— Aim of the exercise —
Use the email about the UCLAMP_FLAG_IDLE setting to answer these questions.
(a) On what date was the email from Quentin Perret sent, according to its "Date" line?
(b) Who is greeted at the start of the message?
(c) When is the UCLAMP_FLAG_IDLE flag set on a runqueue?

— Text block —

Re: [PATCH v2 1/3] sched: Fix UCLAMP_FLAG_IDLE setting

From: Quentin Perret
Date: Mon Jun 21 2021 - 06:57:26 EST


Hi Dietmar,

On Thursday 17 Jun 2021 at 17:27:56 (+0200), Dietmar Eggemann wrote:
> On 11/06/2021 09:25, Quentin Perret wrote:
> > On Thursday 10 Jun 2021 at 21:05:12 (+0200), Peter Zijlstra wrote:
> >> On Thu, Jun 10, 2021 at 03:13:04PM +0000, Quentin Perret wrote:
> >>> The UCLAMP_FLAG_IDLE flag is set on a runqueue when dequeueing the last
> >>> active task to maintain the last uclamp.max and prevent blocked util
> >>> from suddenly becoming visible.
> >>>
> >>> However, there is an asymmetry in how the flag is set and cleared which
> >>> can lead to having the flag set whilst there are active tasks on the rq.

— Data shown —
Computed values

RhClI2 (C2/m), two-dimensional crystal, thickness of 2 layers by r2SCAN+D3(BJ) → CBM effective mass 1.49 m0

Simulation summary

AlHMe2 adsorbed on amorphous Al2O3 with 7.2 OH per nm², coverage 0.90 per nm², intact by HSE06-D3//r2SCAN+rVV10 (remark: not checked against measurements; one small patch, and a learned potential made the glass; counts from the monomer, though the vapour can be largely dimers; the surface is metastable, as it has a lower form; a bond of the surface opens) => electronic adsorption energy ΔE_ads, exothermic negative -2.19 eV
AlMe2Cl adsorbed on diamond(111), with one H on each top C atom, undissociated, 1.14 molecules/nm² by r2SCAN+rVV10 (remark: not checked against measurements; counts from the monomer, though the vapour can be largely dimers) => electronic adsorption energy ΔE_ads, exothermic negative -0.46 eV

DFT results

We ran transition-state theory on r2SCAN+rVV10 on the reaction H* + H* → H2(g) (recombinative desorption) at neighbouring atoms of two dimers in one row (Si-H and Si-H) on otherwise clean silicon(001)-2×1, strained by +3.0% in-plane (surface cell area 2.51 nm²) (remark: this method missed its lab check on barriers; a bare dimer is flat rather than buckled in some state; on this stretched face a flat dimer may be lower) and found that its log10 of the rate coefficient for crossing the barrier, in s⁻¹, at 400 °C is -2.7, its log10 of the rate coefficient for crossing the barrier, in s⁻¹, at 600 °C is 1.1, its log10 of the rate coefficient for crossing the barrier, in s⁻¹, at 800 °C is 3.5 and its log10 of the rate coefficient for crossing the barrier, in s⁻¹, at 1000 °C is 5.2.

First-principles data

BiO6PSr2 (space group Cmc2_1) / MACE-MPA-0 (machine-learned potential) / formation energy from the elements: -2.66 eV atom⁻¹
P8Se11Te (space group P1) / MACE-MPA-0+D3(BJ) (machine-learned potential) / polycrystalline shear modulus in the Voigt-Reuss-Hill approximation: 10.28 GPa / aggregate Young's modulus Y (VRH): 26.33 GPa / Poisson's ratio (Hill): 0.280
IrNbSi (space group Pnma) / PET-MAD-S 1.6 (machine-learned potential) / cell volume per atom: 14.7 Å^3/atom; vs experiment: volume 14.76 Å³/atom (diffraction)
Nb2TiWC4 (space group P3m1) / HSE06 / cell volume per atom: 12.5 Å^3/atom
CrFe3V8 (space group C2/m) / MACE-MPA-0 (machine-learned potential) (remark: without LO-TO splitting) / highest phonon wavenumber at q = 0 (without LO–TO splitting): 247 cm^-1
monoclinic Cu2GeS3, -3% biaxial strain in the (100) plane / HSE06 / calculated band-gap energy: 1.62 eV; vs experiment: unstrained Cu2GeS3 (Cc): band gap 1.59 eV (exciton photoluminescence)
Ca3O7V2 (space group I4/mmm), on the lattice of Sr3V2O7 / PBEsol / magnetic moment: 0.01 μB/atom
CuSbSn (space group F-43m) / r2SCAN / aggregate compressional wave velocity V_P: 3.508 km s⁻¹ / polycrystalline shear wave velocity: 1.409 km s⁻¹ / elastic-constant Debye temperature T_D: 166.9 K
Al4P3Bi (space group I-42m) / r2SCAN / density: 3.726 g/cm^3 / mean nearest-neighbour distance: 2.418 Å / cell parameter a: 5.683 Å / length of lattice vector c: 11.31 Å / mean distance d_avg of the 4 nearest atoms from the Al site: 2.462 Å
Cd2HgMg3Se6 (space group P3m1), at 8 GPa / HSE06 / calculated band-gap energy: 1.97 eV
As3Cd2Ge2P (space group C2), on the lattice of Hg2Ge2PAs3 / M06 / calculated band-gap energy: 1.16 eV
BrO6RhSr (space group P312) / PBEsol / C13: 53.85 GPa / C33: 118.2 GPa / C44: 43.07 GPa / Poisson's ratio (Hill): 0.293 / aggregate compressional wave velocity V_P: 5.720 km s⁻¹ / polycrystalline shear wave velocity: 3.096 km s⁻¹
AsCaO6Sb (space group P-31m), on the lattice of SrSbAsO6 / GW (G0W0@r2SCAN) / calculated band-gap energy: 5.22 eV
Fe7Ni (space group Pmmm) / r2SCAN+rVV10 / density of states within about 0.2 eV of the Fermi energy: 0.545 states/eV per atom / DOS spin polarization near E_F: -50.57 % / maximum spin magnetic moment on a single atom: 2.998 μ_B
HfSe2 (space group Pca2_1) / TASK / direction-averaged hole mass m_h (harmonic mean): 0.314 mₑ
AlGa3InN5 (space group R3m) / revTPSS / cell volume per atom: 9.9 Å^3/atom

First-principles data

| formula | case | functional | remark | ¹⁷O C_Q magnitude (mean of 48 sites) [MHz] | minimum absolute nuclear quadrupole coupling constant C_Q of oxygen-17 among 48 sites [MHz] | highest absolute value of C_Q(¹⁷O) across 48 sites [MHz] | 1σ spread in the magnitude of C_Q(¹⁷O) across 48 sites [MHz] | average magnitude of C_Q = e²qQ/h for ¹⁷O over the 3 sites with a bonding environment of 1 Ga and 2 Zn [MHz] | average magnitude of C_Q = e²qQ/h for ¹⁷O over the 3 sites with a bonding environment of 2 In and 1 Ga [MHz] |
|---|---|---|---|---|---|---|---|---|---|
| InGaZnO4 in the amorphous phase | O atom (of those within 4 Å) whose 1s level changes most at an O vacancy holding one H (charge +1) | LAK on r²SCAN geometries | such values missed their lab check; a learned potential made the glass; some sites aren't minima in HSE06; some sites include a lasting rearrangement of the glass | 3.36 | 0.96 | 6.51 | 1.42 | 3.94 | 5.19 |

Calculated properties

With DFT (r2SCAN), we obtain for alpha-Ti (space group P63/mmc) (+1.5% biaxial strain in the (0001) plane, other dimensions held) a density of states within about 0.2 eV of the Fermi level of 0.928 states/eV per atom, a mean Fermi velocity of 3.125 10⁵ m/s, an energy relative to the unstrained cell of 6.597 meV/atom and a mean in-plane stress, positive in tension of 3.933 GPa.
Calculations on CuAlCr4S8 (space group F-43m) (at 12 GPa) with DFT-PBE yield a largest spin moment on one atom of 2.807 μB. Experimentally, CuAlCr4S8 (F-43m) at ambient pressure has an ordered moment of 2.2 μB (for Cr, 2 K, powder neutron diffraction).
Calculations on a free-standing 2D crystal of ZnHgBr4 (strained +3.6% along both in-plane axes) with DFT-PBE yield an electron affinity of 5.07 eV.
Calculations on In3AlP4 (space group Cm, no. 8) (under uniaxial strain of -0.8% in the [001] direction) with HSE06@PBE yield a calculated smallest direct gap of 1.836 eV. As measured, In3AlP4 (alloy, P63mc) has a band gap of 2.05 eV (nanostructure, 300 K, cathodoluminescence).
With PET-OMat-S (machine-learned potential), we obtain for CsCl-type RuAl a longitudinal speed of sound in a polycrystal of 6.416 km/s, a transverse speed of sound in a polycrystal of 3.497 km/s and an elastic Debye temperature of 486.9 K.
Calculations on ScBiO3 (space group Cc, no. 9) with PET-MAD-S 1.6 (machine-learned potential) (remark: doubtful) yield a volume of 13.7 Å³ per atom. Experiment gives ScBiO3 (C2) a volume of 13.73 Å³/atom (diffraction).
Calculations on HgBrI (space group P-4m2, no. 115) with PBE+D3(BJ) yield a hole mass (harmonic mean over directions) of 0.504 m_e.
Calculations on Na2La2Ti3O10 (space group I4/mmm) (at 2 GPa) with DFT-PBEsol yield a mean electron mass of 0.58 electron masses.
With WC, we obtain for KCaZrNbO6 (space group F-43m, no. 216) a calculated band gap of 2.37 eV.
Calculations on fluorite-type ScH2 (+2% (001) biaxial strain) with DFT (r2SCAN) yield a density of states within about 0.2 eV of the Fermi level of 0.231 states/eV per atom, a mean Fermi velocity of 5.788 10⁵ m/s, an energy relative to the unstrained cell of 4.213 meV/atom and a mean in-plane stress, positive in tension of 3.805 GPa.
Calculations on MoN (space group P6_3/mmc, no. 194) with DFT (r2SCAN) yield a density of states within about 0.2 eV of the Fermi level of 0.374 states/eV per atom.
With WC, we obtain for InAl2P3 (space group P3m1, no. 156) (-3.6% (0001) biaxial strain) a hole mass (harmonic mean over directions) of 0.307 m_e.
With DFT-PBEsol, we obtain for Fe2Co3Ni3 (space group P4mm) a density of 9.121 g/cm³, a mean distance to the nearest neighbour of 2.453 Å, a lattice constant a of 3.488 Å, a lattice constant c of 6.952 Å and a mean distance from the Ni site to its 12 nearest neighbours of 2.467 Å.
Calculations on InAl3O6 (space group R3) with DFT-PBE yield a calculated smallest direct gap of 3.840 eV.
With DFT (LDA), we obtain for InGaAl2O6 (space group Cm, no. 8) (+3% (010) biaxial strain) a mean electron mass of 0.28 electron masses.
With PET-MAD-S 1.6 (machine-learned potential), we obtain for LiBiTa2N4 (space group I-4m2, no. 119) (remark: without LO-TO splitting) a top optical phonon of 562 cm⁻¹.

— Answer below —
(a) It was sent on Monday, June 21, 2021.
(b) Dietmar is greeted.
(c) The flag is set when dequeueing the last active task.